▶ [Document segment]

────────────────

Thinking about the social-historical context at the time this episode aired, this episode truly encapsulates the general public's fear of the government creating such a powerful technology that it destroys us all. While obviously, a Scooby-Doo episode isn't going to show people being nuked, the implications are still obviously there. This episode reflects the central fear at the time of a powerful technology being created for good, but then used against us for evil purposes by outsiders. The episode paints the lab assistant, Ratfield, as this outsider, who is coming in to use the brothers' own technology against them. Moreover, while the episode never uses the word 'spy' to describe Ratfield, this episode also reflects the fear of communism. At the time, the United States was terrified that communists may be hiding among us. Symbolically, this episode has the Von Gizmo twins representing the United States, building a technology used for good, but then has Ratfield, who could symbolically represent the Soviet Union, come in and try to steal this technology to use for evil. Ratfield also represents the trope of a foreign invader being hidden among us, without anyone realizing who he truly is until he has already gained control of the technology.

────────────────

▶ [To do] In the text about the Scooby-Doo episode, list each thing that Ratfield is portrayed as or said to represent.

▶ [Data segment]

────────────────

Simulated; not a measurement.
{"formula": "ScAm2TaO7", "space_group": "Imma", "property": "Bader charges", "method": {"name": "r²SCAN, with Bader's analysis of the density", "program": "our DFT code", "known_error": "In our tests on over 100 crystals, our DFT code's and VASP's mean charges of an element differed by 0.01 e in the median, and by about 0.3 e at most, in perchlorates, where our DFT code's match a calculation with all the electrons."}, "notes": ["Sites are numbered by element in the order of the structure's list, and are given only where an element's atoms differ by 0.05 e or more.", "A Bader charge is not an oxidation state: in a salt it's usually smaller, and in an alloy it also counts how the atoms share the space.", "Our own script averages the atoms' charges, and gives any maximum of the density on a bond between two like atoms of a non-metal or metalloid to those atoms.", "The values leave out spin–orbit coupling.", "The remaining notes are on the crystal's structure and ground state.", "Nearly all the compounds of Am from which the hull is built are copies of like elements' compounds, so a missing competing phase is likelier than usual.", "A partly filled 5f shell has several states in r²SCAN, and a calculation can end in one that is up to 0.1 eV per atom above the lowest, with another gap and another ranking of the magnetic orders. In our tests against measurement, r²SCAN bound trivalent americium too weakly, by about 0.8 eV for each Am atom, and tetravalent by 0.4. So it can make americium divalent where it really isn't.", "The ground state's moments on americium are the spins alone, without the orbital moments that spin–orbit coupling brings. In trivalent americium, the usual kind, the orbital moment cancels the spin, so americium may really have no moment.", "r²SCAN puts the filled 5f levels of americium too high and the empty ones too low, so the real gap may be much wider than r²SCAN's, as it was by 1.5 to 2 eV in our tests of three dioxides.", "The ground state's two gaps alone don't show whether spin–orbit coupling has inverted the bands.", "r²SCAN can choose the wrong magnetic order, or give one to a crystal that really has none."], "values": {"mean_charges_e": {"Sc": 2.13, "Am": 2.09, "Ta": 3.04, "O": -1.34}, "charges_of_unlike_sites_e": {"O1": -1.36, "O2": -1.33, "O3": -1.31, "O4": -1.34}, "mean_basin_volumes_Å3": {"Sc": 8.5, "Am": 17.4, "Ta": 9.0, "O": 13.3}}, "structure": {"cell": {"a": 7.368, "b": 7.509, "c": 10.513}, "sites": [["Sc", "4c", 0.25, 0.25, 0.25], ["Am", "4a", 0, 0, 0], ["Am", "4d", 0.25, 0.25, 0.75], ["Ta", "4b", 0, 0, 0.5], ["O", "4e", 0, 0.25, 0.1521], ["O", "4e", 0, 0.25, 0.5648], ["O", "4e", 0, 0.25, 0.8712], ["O", "16j", 0.1976, 0.0351, 0.3753]], "relaxed_in": "r²SCAN", "starting_structure": "a guess, made by putting other elements into another crystal's structure, with its cell estimated from like compounds, by learned potentials and a fit to DFT's volumes"}, "ground_state": {"method": "r²SCAN", "program": "our DFT code", "energy_above_hull_meV_per_atom": 0, "magnetic_order": "ferromagnetic"}, "run_times": {"this_property": ["Our DFT code, r²SCAN single point with Bader charges (22 atoms, 128 k-points, spin-polarised): 42 s on 16 vCPUs (Intel Xeon)."]}}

0.1667, 1.0, 0.491], ["Si", 0.3333, 0.3333, 0.491], ["Si", 0.5, 0.6667, 0.491], ["Si", 0.5, 0.1667, 0.491], ["Si", 0.6667, 0.5, 0.491], ["Si", 0.8333, 0.8333, 0.491], ["Si", 0.6667, 1.0, 0.491], ["Si", 0.8333, 0.3333, 0.491], ["Si", 0.0, 0.6667, 0.491], ["Si", 0.0, 0.1667, 0.491], ["C", 0.1667, 0.6667, 0.4771], ["C", 0.3333, 0.0, 0.4771], ["C", 0.1667, 0.1667, 0.4771], ["C", 0.3333, 0.5, 0.4771], ["C", 0.5, 0.8333, 0.4771], ["C", 0.5, 0.3333, 0.4771], ["C", 0.6667, 0.6667, 0.4771], ["C", 0.8333, 0.0, 0.4771], ["C", 0.6667, 0.1667, 0.4771], ["C", 0.8333, 0.5, 0.4771], ["C", 0.0, 0.8333, 0.4771], ["C", 0.0, 0.3333, 0.4771], ["Si", 0.1667, 0.6667, 0.4357], ["Si", 0.3333, 0.0, 0.4357], ["Si", 0.1667, 0.1667, 0.4357], ["Si", 0.3333, 0.5, 0.4357], ["Si", 0.5, 0.8333, 0.4357], ["Si", 0.5, 0.3333, 0.4357], ["Si", 0.6667, 0.6667, 0.4357], ["Si", 0.8333, 0.0, 0.4357], ["Si", 0.6667, 0.1667, 0.4357], ["Si", 0.8333, 0.5, 0.4357], ["Si", 0.0, 0.8333, 0.4357], ["Si", 0.0, 0.3333, 0.4357], ["C", 1.0, 0.5, 0.422], ["C", 0.1667, 0.8333, 0.422], ["C", 0.0, 0.0, 0.422], ["C", 0.1667, 0.3333, 0.422], ["C", 0.3333, 0.6667, 0.422], ["C", 0.3333, 0.1667, 0.422], ["C", 0.5, 0.5, 0.422], ["C", 0.6667, 0.8333, 0.422], ["C", 0.5, 1.0, 0.422], ["C", 0.6667, 0.3333, 0.422], ["C", 0.8333, 0.6667, 0.422], ["C", 0.8333, 0.1667, 0.422], ["Si", 1.0, 0.5, 0.3805], ["Si", 0.1667, 0.8333, 0.3805], ["Si", 0.0, 0.0, 0.3805], ["Si", 0.1667, 0.3333, 0.3805], ["Si", 0.3333, 0.6667, 0.3805], ["Si", 0.3333, 0.1667, 0.3805], ["Si", 0.5, 0.5, 0.3805], ["Si", 0.6667, 0.8333, 0.3805], ["Si", 0.5, 1.0, 0.3805], ["Si", 0.6667, 0.3333, 0.3805], ["Si", 0.8333, 0.6667, 0.3805], ["Si", 0.8333, 0.1667, 0.3805], ["C", 0.1667, 0.6667, 0.3666], ["C", 0.3333, 0.0, 0.3666], ["C", 0.1667, 0.1667, 0.3666], ["C", 0.3333, 0.5, 0.3666], ["C", 0.5, 0.8333, 0.3666], ["C", 0.5, 0.3333, 0.3666], ["C", 0.6667, 0.6667, 0.3666], ["C", 0.8333, 0.0, 0.3666], ["C", 0.6667, 0.1667, 0.3666], ["C", 0.8333, 0.5, 0.3666], ["C", 0.0, 0.8333, 0.3666], ["C", 0.0, 0.3333, 0.3666], ["H", 0.1667, 0.6667, 0.3431], ["H", 0.3333, 0.0, 0.3431], ["H", 0.1667, 0.1667, 0.3431], ["H", 0.3333, 0.5, 0.3431], ["H", 0.5, 0.8333, 0.3431], ["H", 0.5, 0.3333, 0.3431], ["H", 0.6667, 0.6667, 0.3431], ["H", 0.8333, 0.0, 0.3431], ["H", 0.6667, 0.1667, 0.3431], ["H", 0.8333, 0.5, 0.3431], ["H", 0.0, 0.8333, 0.3431], ["H", 0.0, 0.3333, 0.3431], ["Si", 0.9975, 0.5031, 0.0017], ["Si", 0.1655, 0.8363, 0.0003], ["Si", 0.9994, 0.0024, 0.0018], ["Si", 0.1587, 0.3349, 0.9994], ["Si", 0.337, 0.6672, 0.9983], ["Si", 0.3289, 0.1666, 0.9995], ["Si", 0.4957, 0.501, 0.9996], ["Si", 0.6697, 0.8362, 0.0003], ["Si", 0.5005, 0.0065, 0.9996], ["Si", 0.669, 0.3402, 0.0007], ["Si", 0.832, 0.6683, 0.0019], ["Si", 0.8257, 0.1692, 0.9985], ["C", 0.1698, 0.6698, 0.0124], ["C", 0.3327, 0.0021, 0.0138], ["C", 0.1658, 0.1714, 0.014], ["C", 0.3293, 0.4996, 0.0135], ["C", 0.5006, 0.8368, 0.0125], ["C", 0.4976, 0.3341, 0.0123], ["C", 0.6638, 0.6669, 0.014], ["C", 0.8331, 0.0054, 0.0133], ["C", 0.6647, 0.171, 0.0141], ["C", 0.8325, 0.5032, 0.016], ["C", 0.9989, 0.8346, 0.0149], ["C", 0.9937, 0.3333, 0.0136], ["Si", 0.1679, 0.6675, 0.0548], ["Si", 0.3334, 0.0005, 0.0552], ["Si", 0.1669, 0.168, 0.0553], ["Si", 0.3324, 0.4998, 0.055], ["Si", 0.4998, 0.8337, 0.0547], ["Si", 0.4993, 0.3332, 0.0548], ["Si", 0.6659, 0.6665, 0.0554], ["Si", 0.8333, 0.0014, 0.0551], ["Si", 0.6666, 0.1676, 0.0553], ["Si", 0.8331, 0.5002, 0.0563], ["Si", 0.9999, 0.8334, 0.0558], ["Si", 0.9984, 0.3326, 0.0552], ["C", 0.1667, 0.5, 0.069], ["C", 0.3333, 0.8333, 0.069], ["C", 0.1667, 1.0, 0.069], ["C", 0.3333, 0.3333, 0.069], ["C", 0.5, 0.6667, 0.069], ["C", 0.5, 0.1667, 0.069], ["C", 0.6667, 0.5, 0.069], ["C", 0.8333, 0.8333, 0.069], ["C", 0.6667, 1.0, 0.069], ["C", 0.8333, 0.3333, 0.069], ["C", 0.0, 0.6667, 0.069], ["C", 0.0, 0.1667, 0.069], ["Si", 0.1667, 0.5, 0.1105], ["Si", 0.3333, 0.8333, 0.1105], ["Si", 0.1667, 1.0, 0.1105], ["Si", 0.3333, 0.3333, 0.1105], ["Si", 0.5, 0.6667, 0.1105], ["Si", 0.5, 0.1667, 0.1105], ["Si", 0.6667, 0.5, 0.1105], ["Si", 0.8333, 0.8333, 0.1105], ["Si", 0.6667, 1.0, 0.1105], ["Si", 0.8333, 0.3333, 0.1105], ["Si", 0.0, 0.6667, 0.1105], ["Si", 0.0, 0.1667, 0.1105], ["C", 0.1667, 0.6667, 0.1244], ["C", 0.3333, 0.0, 0.1244], ["C", 0.1667, 0.1667, 0.1244],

────────────────

▶ [Worked solution]
- The outsider who comes in to use the brothers' own technology against them
- The Soviet Union, symbolically
- The trope of a foreign invader hidden among us